(Beginning of Passage)
Skip to main content

View Post [edit]

Poster: Jeff Kaplan Date: Mar 24, 2021 7:28am
Forum: texts Subject: Re: OCR does not any longer include necessary fonts

can you post a link to a book on archive.org that you are trying to use?

Reply [edit]

Poster: archotto Date: Mar 25, 2021 3:29am
Forum: texts Subject: Re: OCR does not any longer include necessary fonts

Hi Jeff and thanks for help! One of the many links to this series of books is: https://archive.org/details/darstellungdese06schwgoog/page/n235/mode/2up?q=Erdst%C3%A4llen
I am looking for expressions like "Erdstall" of Erdställe", which definitely is written on page 227, but is not found by OCR.

Reply [edit]

Poster: Jeff Kaplan Date: Mar 25, 2021 9:10am
Forum: texts Subject: Re: OCR does not any longer include necessary fonts

i'm re-running that one. check back in a day or so.

Reply [edit]

Poster: archotto Date: Mar 26, 2021 3:43am
Forum: texts Subject: Re: OCR does not any longer include necessary fonts

Thanks a lot!!

Reply [edit]

Poster: archotto Date: Apr 7, 2021 2:44am
Forum: texts Subject: Re: OCR does not any longer include necessary fonts

Hi Jeff, this problem seems to be difficult! On the other hand it is nearly impossible to read some 36 thick volumes carefully in search of a certain word... So it would be a great help indeed if OCR works!! Or can you think of other solutions (e.g. can I download the whole PDF files and try myself?)? Best regards Otto

Reply [edit]

Poster: Jeff Kaplan Date: Apr 7, 2021 10:39am
Forum: texts Subject: Re: OCR does not any longer include necessary fonts

you can search the FULL TEXT file https://archive.org/stream/darstellungdese06schwgoog/darstellungdese06schwgoog_djvu.txt

i found one instance of that name in it:
"In neuerer Zeit ftößt man bei Bearbeitung des Feldes öfter auf ſolche Erdſtälle."

Reply [edit]

Poster: archotto Date: Apr 8, 2021 2:02am
Forum: texts Subject: Re: OCR does not any longer include necessary fonts

Thank you for the hint! The problem is, that not all volumes offer FULL TEXT. And when you e.g. compare the original text with the full text of vol. 3 in the List of Wikipedia "Schweickhardt", you will see, that the OCR, which produced the full text, did not work well at all. So search is biased as well. Of course the scan quality of certain pages is low, but over all it is a matter of OCR quality (both FULL TEXT and search). This is a real pity! If there is any solid solution, please help!

Reply [edit]

Poster: Jeff Kaplan Date: Apr 8, 2021 9:16am
Forum: texts Subject: Re: OCR does not any longer include necessary fonts

we did not scan those so nothing we can do there.

which volumes do not offer full text. please post links.
(End of Passage)
**Assignment**
According to the forum thread about OCR, on which page does archotto say the expression is definitely written, even though OCR does not find it?
(Beginning of Record excerpts)
Simulation summary

According to r2SCAN+SOC, a cadmium-for-silver substitution in Ag₂HgGeSe₃Te in Cm, No. 8 (1 of 8 replaced) (remark: doubtful: it includes the strain energy of another functional's geometry) has a ΔE_sub of -0.59 eV.
According to r2SCAN+SOC, a bromine-for-tellurium substitution (site 2 of 2) in Pd₁₃Te₃ in Fd3̄m, No. 227 (1 of 6 replaced) (remark: doubtful: it includes the strain energy of another functional's geometry) has a ΔE_sub of 1.62 eV.
According to optB88-vdW, a germanium-for-aluminum substitution (13-fold site) in Rh₂CuAl₈ in C2/m, No. 12 (1 of 24 replaced) (remark: doubtful: it includes the strain energy of another functional's geometry) has a ΔE_sub of 0.64 eV.
At the vdW-DF2 level, a selenium-for-arsenic substitution (site 1 of 3) in In₈N₃As₅ in Pmm2, No. 25 (1 of 10 replaced) (remark: doubtful: it includes the strain energy of another functional's geometry) shows a ΔE_sub of -0.91 eV.
At the PET-MAD-S 1.6 (machine-learned potential) level, Nb substituting for Ta in TaW2Mo in P4/mmm (1 in 8) shows a ΔE_sub of 0.18 eV.
According to r2SCAN+rVV10, a germanium-for-gallium substitution in Ta₄ZnGaC₂ in P6̄m2, No. 187 (1 of 4 replaced) (remark: doubtful) has a ΔE_sub of 0.30 eV.
At the N12 level, a phosphorus-for-germanium substitution in α-quartz germanium dioxide in P3₁21, No. 152 (1 of 9 replaced) (remark: doubtful: it includes the strain energy of another functional's geometry) shows a ΔE_sub of 0.07 eV.
According to GGA-PBEsol, Mo substituting for Cd in Cu2CdGeTe4 in I-42m (1 in 5) (remark: doubtful) has a ΔE_sub of 2.43 eV.
According to GAM, Ru substituting for Al (next to 8 Al and 3 Mn) in gamma2-Mn5Al8 in R3m (1 in 16) (remark: doubtful: it includes the strain energy of another functional's geometry) has a ΔE_sub of -1.35 eV.
At the AM05 level, a nickel-for-copper substitution in Ti₂CoCu in Fm3̄m, No. 225 (1 of 8 replaced) (remark: doubtful: it includes the strain energy of another functional's geometry) shows a ΔE_sub of -0.69 eV.
At the r2SCAN+rVV10 level, a lithium-for-silver substitution (site 13 of 17) in Ag₁₇Cu₃ in P1, No. 1 (1 of 34 replaced) shows a ΔE_sub of -0.40 eV.
According to r2SCAN+SOC, a gold-for-platinum substitution (site 1 of 5) in NbPt₁₂Zn₃ in P4/mmm, No. 123 (1 of 24 replaced) (remark: doubtful: it includes the strain energy of another functional's geometry) has a ΔE_sub of 0.93 eV.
(End of Record excerpts)
**Finished exercise**
Page 227.